Foundation Watch
Nonprofit of terrorist bomber received Tides Foundation funding
A few short years after his release from federal prison a convicted terrorist bomber who has been embraced by the activist Left got a grant from the George Soros-funded Tides Foundation.
“Speedway Bomber” Brett Kimberlin (see mugshot above) is a director and founder of the Justice Through Music Project, a seven year old Bethesda, Maryland-based 501c3 nonprofit entity. (See its latest IRS Form 990 [tax return] here.)
Kimberlin, as blogger Liberty Chick previously reported,
spent nearly 17 years in prison after being convicted of launching a week-long bombing spree that terrorized the residents of Speedway, Indiana in the late 1970’s. One of the blasts horribly maimed a man so badly that it directly led to that man’s suicide a few years later, which was proven when the widow of that bombing victim successfully sued and won a civil judgment against Kimberlin for $1.6 million.
Kimberlin is the business partner of leftist blogger Brad Friedman who frequently plays fast and loose with the facts. They are both involved with a group called Velvet Revolution which also receives funding from the Tides Foundation.

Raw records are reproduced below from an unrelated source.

Computed values

DFT (r2SCAN) predicts that an O atom (bonded to 1 In and 3 Zn; 3.67 Å from the defect) at interstitial H (charge -1; as a hydroxyl; nearest metals Ga at 2.3 Å, Zn at 2.4 Å, Zn at 2.7 Å, Ga at 2.8 Å and In at 2.9 Å) in low-density a-InGaZnO4 (ρ = 5.53 g/cm³) (remark: such values missed their lab check; a learned potential made the glass; metals trap two of the electrons, and in HSE06 such forms are almost never as stable as charge +1) has a ¹⁷O quadrupole coupling constant (C_Q) of -1.31 MHz and an asymmetry η_Q of the quadrupole coupling tensor of 0.47.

Computed values

formula	system	functional	remark	mean polar displacement of Ti along a [Å]	mean polar displacement of Ti along b [Å]	mean polar displacement of Ti along c [Å]
Pb-doped anatase TiO2 with 1 Pb substituting for Ti and 1 oxygen vacancy per 16 formula units	lowest-energy config. found, stress = 0, SG Pm, ideal anatase axes a ≤ b	r2SCAN+rVV10	not checked against measurements; includes local shifts around the defects	0.024	0.000	0.028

Computed values

| Crystal | Symmetry | Case | Theory | Result |
|---|---|---|---|---|
| Ba3Se5V | Pnma | (010) facet, slab: large | the study of adsorption in HSE06+D4 (starting from r2SCAN+rVV10's structures) | H adsorption energy (HSE06+D4) -0.32 eV |
| Ba3Cu8KS8 | Pm | (001) facet | the study of adsorption in HSE06+D4 (starting from r2SCAN's structures) | H adsorption energy (HSE06+D4) 0.62 eV; HSE06-D4 adsorption energy of CH3 1.40 eV; E_ads(H) − E_ads(CH3) (HSE06+D4) -0.78 eV |
| I4In2Mn | I-42m | (001) facet | the study of adsorption in HSE06+D4 (starting from r2SCAN's structures) | H adsorption energy (HSE06+D4) 1.33 eV |
| PrCuGeH | P-3m1 | (01-12) surface | the study of adsorption in HSE06+D4 (starting from r2SCAN's structures) | H adsorption energy (HSE06+D4) -0.51 eV; S adsorption energy (HSE06+D4) -1.93 eV; ΔE_H* − ΔE_S* at the HSE06-D4 level 1.42 eV |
Calculated properties

Q: What does PET-OMat-S (machine-learned potential) give for Hf2ZrCN2 (Immm, orthorhombic)?
A: The formation energy is -1.58 eV per atom.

Within r2SCAN+rVV10//rev-vdW-DF2, the dissociation step EtC5H5(ad) → EtC5H4(ad) + H(ad) on the Ru(10-11) facet (EtCpH: 1-ethylcyclopentadiene) (remark: not checked against measurements) is found to have an energy of reaction with all species adsorbed separately of -0.69 eV.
Computed values

Within rVV10, C23H12F3NO6Se4 (space group P-1) is found to have a bulk modulus B0 of 14 GPa.
MgCd3Te4 (space group P-43m) was studied in PET-OMat-S (machine-learned potential), where its bulk modulus B0 equals 35 GPa.
BaMgO₂ (space group P4/mmm, #123) was studied in hybrid DFT (HSE06), where its bulk modulus B0 equals 95 GPa.
delafossite AgInO₂ (space group R3̄m, #166) was studied in DFT (r2SCAN), where its bulk modulus B0 equals 126 GPa.
Within PET-OMat-S (machine-learned potential), InNi₂Sn₃ (space group P4₂/mcm, #132) is found to have a bulk modulus B0 of 77 GPa.
Within EAM (force field), CoFe₂Pd (space group I4/mmm, #139) is found to have a bulk modulus B0 of 158 GPa.
Br₆Li₂Pd (space group R3̄, #148) was studied in rev-vdW-DF2, where its bulk modulus B0 equals 18 GPa.
AlBrS (space group P2₁/m, #11) (in the AlSCl lattice) was studied in rev-vdW-DF2, where its bulk modulus B0 equals 28 GPa.
Within SevenNet-0 (machine-learned potential), Sc3PBi2 (space group P-3m1) is found to have a bulk modulus B0 of 71 GPa.
ordered Sr₃Si₀.₅Ge₀.₅O (space group P4/mmm, #123) was studied in SevenNet-l3i5 (machine-learned potential), where its bulk modulus B0 equals 39 GPa.
Within hybrid DFT (HSE06), H₂Mg₃Pb (space group Cmcm, #63) is found to have a bulk modulus B0 of 49 GPa.
Within MACE-MPA-0 (machine-learned potential), Cd2HgZnS4 (space group Pm) is found to have a bulk modulus B0 of 52 GPa.
Within MACE-MPA-0 (machine-learned potential), ordered Sr₀.₅Ca₀.₅NbO₃ (space group P4/mmm, #123) is found to have a bulk modulus B0 of 181 GPa.
CoNb₁₅ (space group Cmmm, #65) was studied in SevenNet-0 (machine-learned potential), where its bulk modulus B0 equals 177 GPa.
Within hybrid DFT (HSE06), CaGe₂PdRh (space group I4̄m2, #119) is found to have a bulk modulus B0 of 104 GPa.
Within DFT (r2SCAN), chalcopyrite AgAlSe₂ is found to have a bulk modulus B0 of 60 GPa.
Computed values

## CoCu4 (C2/m), (100) surface, 7.3 Å film
DFT (PBEsol) results
surface formation energy: 2.06 J m-2

## Ga4AlP5 (Imm2), (100) surface, 3.9 Å film
DFT (PBEsol) results
remark: doubtful: it includes the strain energy of another functional's geometry
surface formation energy: 0.74 J m-2

## beta-MoSi2, (0001) surface, film thickness 11.0 Å
PET-OMat-S (machine-learned potential) results
surface formation energy: 1.67 J m-2

## InC (P63/mmc), (0001) surface, 10.0 Å film
DFT (PBEsol) results
surface formation energy: 0.53 J m-2

## Ta2Co (I4/mcm), (101) surface, 9.7 Å film
DFT (LDA) results
remark: doubtful: it includes the strain energy of another functional's geometry
surface formation energy: 3.17 J m-2

## La2WO6 (R-3), (11-20) surface, 6.4 Å film
DFT (PBE) results
surface formation energy: 0.58 J m-2

## CoGeRuSi (P21), (001) surface, film thickness 4.7 Å
DFT (LDA) results
remark: doubtful: it includes the strain energy of another functional's geometry
surface formation energy: 2.25 J m-2

## Fe2O3 (R-3c), (0001) surface, 8.9 Å film
rigid-ion Morse (force field) results
surface formation energy: 3.66 J m-2
measured: Fe2O3 (R-3c): mean surface energy = 1.35 J/m² (300 K)

## GeNiSi (F-43m), (110) surface, film thickness 7.9 Å
PET-OMat-S (machine-learned potential) results
surface formation energy: 0.93 J m-2

## tetragonal BaNi2As2 (I4/mmm), (101) surface, 7.7 Å film
DFT (PBEsol) results
surface formation energy: 0.77 J m-2

## alpha-CsF2H, (100) surface, film thickness 9.2 Å
DFT (LDA) results
remark: doubtful: it includes the strain energy of another functional's geometry
surface formation energy: 0.28 J m-2

## Fe2CoPt (Immm), (010) surface, 4.3 Å film
PET-OMat-S (machine-learned potential) results
surface formation energy: 1.87 J m-2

JTMP has received at least $70,000 in grants from the far-left Tides Foundation since 2006. The 2006 grant in the amount of $60,000 was for general operations which means JTMP could use the funds without restriction. The 2008 grant of $10,000 was also for general operations.
Another noteworthy donor is singer and liberal activist Barbra Streisand who has given JTMP at least $10,000 through her Barbra Streisand Foundation since 2006 ($5,000 in 2006 for general operations and $5,000 in 2008 for general operations).
Yet another is Teresa Heinz Kerry, wife of Sen. John Kerry (D-Massachusetts). Mrs. Kerry is CEO of the Heinz Family Foundation which has given JTMP at least $20,000 since 2006 (the grant was earmarked for general operations).
Why, you may ask, bring this up now? Because it’s newsworthy. A man named Aaron Walker (blogging name Aaron Worthing) is now claiming that Kimberlin tried to frame him for a crime he did not commit. The verbose but apparently honest Walker explains what happened in a heavily annotated, nearly 28,000 word essay at his website Allergic to Bull.
Do the people at the Tides Foundation, Barbra Streisand Foundation, and Heinz Family Foundation know that they have given money to an organization run by a litigious, violent, radical felon who appears to delight in intimidating people whose views he disagrees with?
Oh wait. There’s no point in answering that question in the Obama era, is there?